Inasmuch as the proceeds of this second Topliff mortgage were thus used to pay off claims which were lienable against the property, and thereby reduced by that amount the liens which would have been co-ordinate with the lien of appellant and the other liens *397of the “second division,” the court held, on what he considered the doctrine of equitable subrogation, that the lien of the mortgage was co-ordinate with the liens of the “second division,” and directed the distribution of the proceeds of the sale of the premises on that basis.

This is the subject of appellant’s second and third assignment of error.
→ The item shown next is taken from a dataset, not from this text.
diamond cubic Si in Fd-3m, cubic, Zr in an interstitial position, charge +1, spin 3/2, about Td symmetry, nucleus: Si with 4 Si at 2.32 to 2.47 Å and 1 Zr at 2.53 Å, 2.53 Å from the atom with the most spin, mean of 4 alike | DD-PBE0 on HSE06 geometries | net spin within the atom's Voronoi cell: 0.076 electrons
beta-SiC, missing Si atom, 3C polytype, charge -1, spin 3/2, about Td symmetry, nucleus: Si with 4 C at 1.88 to 1.89 Å, 3.58 Å from the atom with the most spin, mean of 6 alike | PBEsol on HSE06 geometries | net spin within the atom's Voronoi cell: 0.001 electrons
First-principles data

Experimentally, CrN (orthorhombic, Pnma) has an ordered moment of 2.4 μB (for Cr). According to SCAN+rVV10, CrN (space group I4/mmm) has a maximum spin magnetic moment on a single atom of 2.616 Bohr magnetons. At the HLE17 level, NaCrTiS4 (space group Cm) (at 5 GPa) shows a maximum spin magnetic moment on a single atom of 3.223 Bohr magnetons. At the HLE17 level, Cs2MoF5 (space group P4/mmm) ((001) biaxial strain, ε = +0.75%) (remark: not the ground state) shows a maximum spin magnetic moment on a single atom of 2.664 Bohr magnetons. At the PBEsol+SOC level, K2FeGeTe4 (space group I-42m) shows a maximum spin magnetic moment on a single atom of 3.229 Bohr magnetons and a largest orbital moment magnitude on any atom of 0.096 Bohr magnetons.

As this goes only to the distribution of the proceeds of the sale, and will not affect the sale itself, and inasmuch as it was admitted on the argument that the sale had already taken place at which the premises (which were sold subject to Topliff’s first mortgage) only brought the gross sum of $150, this question is of no real practical importance, as appellant’s share would only be a very few dollars. But we are unable to see how, upon the facts, the doctrine of subrogation can apply. This doctrine, we are aware, is a favorite one with the courts, but its application is regulated by certain well-defined rules.
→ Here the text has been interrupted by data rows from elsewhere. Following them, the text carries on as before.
crystal of Ga<sub>2</sub>O<sub>3</sub> with magnesium doping of 10^15 per cm³, thermally annealed at 950 °C following 950 °C growth at anion share 1 under hydrogen at 10^0 bar by our DFT code (r²SCAN) (remark: hydrogen from H2 or its compound with the anion, whichever gives it the lower chemical potential) -> acceptor level 0.385 eV
lithium-doped ZnTe containing 30 mol% MgTe, with a dopant concentration of 10^18.3 cm⁻³, after growth in 10^0 bar of hydrogen at 1000 °C and anion share 0.75 followed by annealing at 450 °C by VASP (PBEsol with hybrid band edges) -> acceptor level 0.0935 eV, supersaturation -0.584 eV
10^15 cm⁻³ Zn-doped CuGaSe<sub>2</sub> from growth at 850 °C, Cu share 1 and anion share 1 by VASP (PBEsol with hybrid band edges) -> acceptor level 0.0408 eV, log10 of the compensating charge per cm³ 20.37, supersaturation -1.55 eV
Zn-doped Cu<sub>2</sub>O (10^18.5 cm⁻³) grown at 900 °C with an anion share of 1 by VASP (PBEsol with hybrid band edges) -> acceptor level 0.145 eV, log10 of the compensating charge per cm³ 19.35
10^15 cm⁻³ Mg-doped CuScO<sub>2</sub> from growth at 1100 °C, Cu share 1 and anion share 0 by VASP (PBEsol with hybrid band edges) -> acceptor level 0.256 eV
sodium-doped CuGaO<sub>2</sub> with a dopant concentration of 10^20.7 cm⁻³, annealed at 400 °C after growth at 1100 °C, an anion share of 1, a copper share of 0.5 and a hydrogen partial pressure of 10^−2 bar by our DFT code (r²SCAN) (remark: hydrogen from H2 or its compound with the anion, whichever gives it the lower chemical potential) -> acceptor level 0.452 eV
crystal of SnO<sub>2</sub> with gallium doping of 10^16 per cm³, thermally annealed at 1000 °C following 1300 °C growth at anion share 1 under hydrogen at 10^0 bar by VASP (PBEsol with hybrid band edges) (remark: hydrogen from H2 or its compound with the anion, whichever gives it the lower chemical potential) -> acceptor level 0.708 eV
4H-SiC:Al ([Al] = 10^19.95 cm⁻³, growth temperature 1900 °C, anion share 1) by HSE06 defect energies with charge correction -> acceptor level 0.213 eV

It can only apply where the payment operates as a purchase or equitable assignment, and not an extinguishment of a claim. It only applies in favor of one who has- bought the debt either expressly or by paying it under circumstances which render the payment equivalent to a purchase. Whether the payment amounts to a purchase or an ex-tinguishment is really a question of intention, either express or presumed from the relation of the party to the debt or other circumstances under which the payment was made. There is no finding that the parties intended the payment of these claims as a purchase, or intended that they should be kept alive for the benefit of Topliff. On the contrary, the court finds that the agreement was that she should pay the claims, and obtain releases therefor, and that the payment operated to extinguish them.
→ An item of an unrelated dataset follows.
DFT results

SrNb2O3(PO4)2 (space group R-3m), electrons by r²SCAN+SOC => (S²σ/τ)_max at T = 300 K 30 ×10¹⁰ W/(m K² s), (S²σ/τ)_max at T = 600 K 62 ×10¹⁰ W/(m K² s), (S²σ/τ)_max at T = 900 K 84 ×10¹⁰ W/(m K² s)
V2ZnCuO7 (space group C2, monoclinic) by DFT-r2SCAN => cv at 298 K 0.593 J/(g K)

Nor are any facts found from which an intention to keep the claims alive can be presumed. The payment was not made by one collaterally liable for the debts, when the law, by reason of the right of the party, would presume that the payment was intended as a purchase, and not as an extinguishment. Neither is it found that, as in Emmert v. Thompson, 49 Minn. 386, (52 N. W. Rep. 31,) the payment was made under any mistake of fact as to the state of the title of the premises. So far as appears, Topliff obtained just *398the security under her mortgage which she expected to get, with these claims extinguished. In short, the facts found do not’ bring the case within any recognized ground for equitable subrogation. The mere fact that, if subrogation is not allowed, the other lienors may be in better position, or, if allowed, may be in no worse position than if these claims had not been paid, is not, of itself, ground for subrogation. Judgment modified in so-far as it makes the second Topliff mortgage co-ordinate with plaintiff’s lien; but the amount is so trifling that appellant is not entitled to statutory costs.

Vanderburgh, J., absent, took no part.